Batch Sequence Read Archive Submissions

Getting all of our data uploaded to the SRA is important. It is good to share our data publicly whenever possible, and just as importantly, it provides us with a free off-site backup of our raw data.

We keep a spreadsheet of the lab’s sequencing data here: http://bit.ly/17Z4X1P
*IMPORTANT*: The spreadsheet is curated by a few members of the lab and is not complete. Your data may not be listed here, if it is not, please do your best to add it. You can email me and Sebastien with any questions you might have.

I’ve added a column that indicates the submission status of each sample in the Sunflower Relatives and Wild Sunflowers tabs, so you can tell if your data has already been submitted.

Submitting Your Samples
First, check to make sure your samples are in the spreadsheet. Again, if they are not, please add them, and whatever info you have about them. You can add new columns if you wish.

*** THIS IS OUTDATED INFO NOW, THE SRA HAS RE-VAMPED THEIR SUBMISSION PROCESS. PLEASE SEE MY LATER POST ON SRA SUBMISSIONS. ***

Then, if/once your data is in the spreadsheet, check the submission status column, if it is unsubmitted, you should fill out a batch sample submission form. Here is an example: http://bit.ly/11zeeGz
The first two columns are mandatory, and the rest are not. You can add as many other columns of metadata as you like. The more info about each sample you include, the better.

Once you have a batch sample submission ready, please send it to me so that I can submit it to the SRA. We can talk about what project your samples are part of, and whether or not we need to create a new SRA BioProject to house your samples.

Once the BioSample submission process is complete, we will have BioSample and BioProject IDs to link your raw data to.

Submitting Your Data
Next, you will need to fill out these four SRA submission spreadsheets:
basic submission info
BioProject and BioSample info *
Experiments **, ***
Runs ***

I’ve added explanations for some of the columns, but if you are having trouble getting any of this info, I will help you out, just send me an email. The more you can fill in with these sheets, the better, but don’t worry about getting everything. I will take care of any columns/spaces that you leave blank. I will also md5sum the files myself, so don’t worry about doing that.
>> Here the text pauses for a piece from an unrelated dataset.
MgZnTeSe (space group R3m), Li on Mg's site, in the growth that favours it most by r2SCAN+rVV10 with HSE06 band edges => formation energy with Fermi level in mid gap -0.27 eV
barium lanthanum scandium oxide BaLa2Sc2O7 (space group P42/mnm, no. 136), V_O center, Wyckoff 8j, x = 0.3, y = 0.3, z = 0.29 by r2SCAN with HSE06 band edges (remark: further charges may be stable) => transition level above valence band (+2/+1) 3.21 eV, transition level below conduction band (+2/+1) 2.12 eV, transition level above valence band (+1/0) 4.13 eV, transition level below conduction band (+1/0) 1.20 eV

Once you’ve filled in all you can, get in contact with me and I will make sure your data is submitted as soon as you would like. I can arrange to have the files made public immediately, or to have them embargoed for a specific number of weeks or months, or until a specific date of your choice.

* Note that the BioSamples (and if necessary, the BioProject) need to be created before you submit the files. This is why the batch sample submission process must be completed before data submission can begin.
** The SRA’s hierarchy of data: BioProject<-BioSample<-Experiment<-Run<-data files
A Run can have multiple data files, an Experiment can have multiple Runs, a BioSample can have multiple associated Experiments, and a BioProject can have multiple BioSamples.
*** “Experiment” refers to a sequencing experiment. Runs, for the SRA, are meant to be defined on a per-experiment/per-sample basis. A Run should never be associated with multiple Experiments or BioSamples. Two samples sequenced at the same time still belong to unique Runs.